Nordcell Group plans 1.2 GW solar module factory in Sweden

28 March 2024

Sweden’s Nordcell Group, founded in 2023, has announced plans for 1.2 GW module manufacturing facility to be located in northern Sweden.

The company said production is set to begin in the first half of 2025, without disclosing the exact location of the new manufacturing facility.

“The project makes sense from both a financial perspective and not the least from an environmental perspective,” Nordcell co-founder Hamid Toosi told us. “We see a clear growing demand for truly sustainable products driven both by consumers, as well as regulatory pressure from the EU.

The founders point to the opportunity presented by regulations that are expected as a result of the Net-Zero Industry Act (NZIA), which provides a quota of 40% of technologies to be manufactured within the European Union (EU) by 2030.

“The EU is estimated to install around 1 billion solar panels by 2030. Unless something changes, 97% of them will be non-European panels,” Nordcell co-founder Vahid Toosi said in a statement.

Nordcell said it will be “leveraging” the low-CO2 emissions electricity mix in Northern Sweden to bring to market a product with lower CO2 emissions associated with its production. To that end, it has a collaboration with researchers from Germany's Fraunhofer Institute for Solar Energy Systems (Fraunhofer ISE).

“We've partnered with Nordcell from the start, initiating an early Life Cycle Assessment (LCA) to analyze the environmental impact of production. It became evident that Sweden holds significant advantages globally in reducing the carbon footprint in PV production,” said Jochen Rentsch, Fraunhofer ISE’s head of PV technology transfer, in a statement.

Nordcell’s website suggests that it will be producing modules for the residential, commercial, and utility markets. The company stated it aims to produce 2.5 million panels annually in a plant that “emphasizes scale, AI-driven automation, and state-of-the-art quality”.

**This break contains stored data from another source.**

Estimates, from a fitted model

Each compound, then its ML-estimated bandgap [electron-volts]
MnN2C2Cl1.8O0.2 is 4.19
Cu<sub>7</sub>Se<sub>1.7</sub>S<sub>0.3</sub>Cl<sub>6</sub>O<sub>8</sub> is 2.23
GaSb<sub>0.92</sub>Bi<sub>0.08</sub> is 0.49
TlGa0.85In0.15S2 (I-42d) is 2.65
MgCd<sub>2</sub>Hg<sub>2</sub>Se<sub>5</sub> is 1.18
TlIn<sub>5</sub>S<sub>8</sub> is 2.01
YCdAs<sub>2</sub>Br<sub>3</sub>O<sub>15</sub> is 4.49
P<sub>0.25</sub>S<sub>0.75</sub> is 2.88
Li0.12Cu1.8N0.18O0.9 is 1.94
Tl<sub>0.2</sub>In<sub>1.8</sub>Bi<sub>3</sub>Se<sub>7</sub>I is 1.17
EuCu<sub>1.75</sub>Ag<sub>0.25</sub>GeSe<sub>4</sub> is 1.85
Cs6Na2Si6GeS18 is 3.44
Ca<sub>3</sub>Mn<sub>0.04</sub>Al<sub>1.96</sub>H<sub>12</sub>O<sub>12</sub> is 5.88
ScGa<sub>3</sub>P<sub>5</sub>NO<sub>17</sub> is 5.81
K2LaP2O7 is 7.25
Gd<sub>0.02</sub>Yb<sub>1.98</sub>O<sub>3</sub> is 5.04
CsIn<sub>0.57</sub>W<sub>1.43</sub>O<sub>6</sub> is 4.31
Ca<sub>3</sub>Tb<sub>4</sub>Se<sub>3</sub>N<sub>4</sub> is 2.25
Ba<sub>0.95</sub>Sr<sub>0.05</sub>Br<sub>2</sub> is 6.46
Ge(Mo<sub>3</sub>O<sub>4</sub>)<sub>2</sub> (R-3, rhombohedral) is 1.59
AgAl0.7Ga0.3Te2 is 1.85
YH2.6F0.4 is 2.67
Cs<sub>2</sub>Ta<sub>4</sub>O<sub>11</sub> is 3.93
Ba<sub>1.95</sub>Sr<sub>0.05</sub>V<sub>2</sub>Te<sub>2</sub>O<sub>11</sub> is 3.21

According to ML-r²SCAN+rVV10, monoclinic Sc4AuP2 (C2/m, No. 12) has a net moment of 0.003 μB/atom.
At the ML-DFT (r2SCAN) level, orthorhombic RhMgZnCa (Pbcn, No. 60) shows a universal anisotropy index of 0.90.
According to ML-DFT (r2SCAN), monoclinic Zn2Ni3BPt6 (P2_1/m, No. 11) has a states at the Fermi level of 0.569 per eV per atom.
At the ML-DFT (r2SCAN) level, orthorhombic NiPb6Al5 (Cmmm, No. 65) shows a largest spin moment within a sphere of 0.48 μB.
{"formula": "TiNbSi", "sg": "F-43m", "xc": "ML-HSE06 hybrid DFT", "predicted energy gap [eV]": 0.00}
{"formula": "BiSc12Cd3Te16", "sg": "I-43m", "xc": "ML-HSEsol", "predicted energy gap [eV]": 0.00}
{"formula": "Bi3AsSe3", "sg": "P21/m", "xc": "ML-DD-r2SCANH with spin-orbit coupling", "predicted energy gap [eV]": 0.38}
{"formula": "LuV2ZnCu5O11", "sg": "I-4", "xc": "ML-HSE06 hybrid DFT", "predicted energy gap [eV]": 1.25}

| Compound | Space group | Theory | Result |
|---|---|---|---|
| triclinic C12H10Br3N2Sb | P-1, triclinic | ML-r2SCAN+rVV10 | transverse sound speed 1.63 km/s |
| Al13AsP10Se3 | P3 | ML-r2SCAN+rVV10 | electron mass (in the ab plane) 0.40 m_e |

Estimates, from a fitted model

# ML-estimated a lattice parameter [Å]
cubic Rb0.33Ni0.97Cr1.67F6 (Fd-3m, no. 227) is 9.62
tetragonal Co2TbBaO6 (P4/mmm, no. 123) is 3.887
La0.8Y0.2FeAsO (P4/nmm) is 4.025
cubic Fe4B6SeO12 (I-43m, no. 217) is 8.79
hexagonal Re0.92W0.08B2 (P6_3/mmc, no. 194) is 2.924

Values estimated by a neural network for known or invented materials (not calculations):

Compound; Space group; System; Theory; Diffusion barrier [eV]
ZnSi2Pb3O9; R-3; migration of the Pb vacancy, ion charge: 2, path: the easiest; ML-HSE06 on a learned potential's paths; 1.83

# Estimates from a network trained on simulations for possibly hypothetical materials

formula; space group; case; method; remark; result
Cs2RbWF6; P2/c; (111) face; ML-DFT (r2SCAN); -; IP 2.6 eV
MgS0.9375Te0.0625/InAs on InP(110); -; -; ML-HSE06+SOC; this method failed a lab check; valence band step from InAs to MgS0.9375Te0.0625 -1.8 eV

Predictions of a model fitted to DFT (not simulated directly)

According to ML-HSE06, the (01-1) facet of GaEu(C2O4)(SO3)·3H2O (P-1, No. 2) (from the bulk band edges) has an ionization energy of 8.10 eV.
At the ML-r²SCAN+rVV10 level, amorphous Sb44Si20Bi9Se27 (remark: a learned potential made the glass) shows a Young's modulus of 29.4 GPa.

At the ML-r2SCAN level, MgB2 on Si(111), with segregated Pt shows an energy per unit interface area of 0.21 J/m2.
According to ML-r2SCAN, PdSn in contact with InAlP2(001) has an energy per unit interface area of 0.85 J/m2.
According to ML-r2SCAN, Ni2Ga3 in contact with InGaP2(001) has an energy per unit interface area of 0.95 J/m2.
At the ML-r2SCAN level, ErPt2 in contact with AlN(10-10) shows an energy per unit interface area of 1.59 J/m2.
At the ML-r2SCAN level, TiCu on BAs(001) shows an energy per unit interface area of 0.20 J/m2.
According to ML-r2SCAN, MoB in contact with Ga2AsSb(001) has an energy per unit interface area of 1.72 J/m2.
At the ML-r2SCAN level, ZrC in contact with AlP(110) shows an energy per unit interface area of 0.83 J/m2.
At the ML-r2SCAN level, Zr3Si2 in contact with Ge(100) shows an energy per unit interface area of 0.43 J/m2.
According to ML-r2SCAN, ErPt2 in contact with AlGaN2(000-1) has an energy per unit interface area of 1.29 J/m2.
According to ML-r2SCAN, ScPd2Ga in contact with ZnSe(001) has an energy per unit interface area of -0.04 J/m2.
At the ML-r2SCAN level, Zr5Ge3 in contact with AlGaN2(000-1) shows an energy per unit interface area of 0.81 J/m2.
At the ML-r2SCAN level, VSb2 on F-terminated diamond(110) shows an energy per unit interface area of -3.93 J/m2.
According to ML-r2SCAN, Pb in contact with In2AsP(110) has an energy per unit interface area of 0.50 J/m2.
At the ML-r2SCAN level, YGe in contact with InP(100) shows an energy per unit interface area of -0.49 J/m2.
At the ML-r2SCAN level, LaPt2 in contact with CdSe(000-1) shows an energy per unit interface area of -0.33 J/m2.
At the ML-r2SCAN level, CrP2 on Si(001) shows an energy per unit interface area of 1.29 J/m2.
According to ML-r2SCAN, AuCu3 in contact with Ge(110) has an energy per unit interface area of 0.84 J/m2.
At the ML-r2SCAN level, Cr in contact with Ge(100) shows an energy per unit interface area of 1.49 J/m2.
At the ML-r2SCAN level, WRh3 on ZnS(110) shows an energy per unit interface area of 1.48 J/m2.
At the ML-r2SCAN level, Sc3Si5 in contact with InAlAs2(110) shows an energy per unit interface area of 0.26 J/m2.
According to ML-r2SCAN, OsB2 in contact with ZnO(000-1) has an energy per unit interface area of 0.85 J/m2.
According to ML-r2SCAN, Cu2Sb in contact with H-terminated diamond(111) has an energy per unit interface area of -0.45 J/m2.
At the ML-r2SCAN level, NbCr2 in contact with β-Ga2O3(100) shows an energy per unit interface area of -0.61 J/m2.
According to ML-r2SCAN, Rh2Sb on 3C-SiC(001) has an energy per unit interface area of 0.86 J/m2.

In a statement, Peter Fath, board member at the European Solar Manufacturing Council and spokesperson of the association of German mechanical engineering association VDMA said Nordcell is fundamentally rethinking the standard production blueprint and deploying next-level automation combined with the globally most advanced production equipment. “By this Nordcell will be able to produce best in class solar panels at a competitive cost,” he added.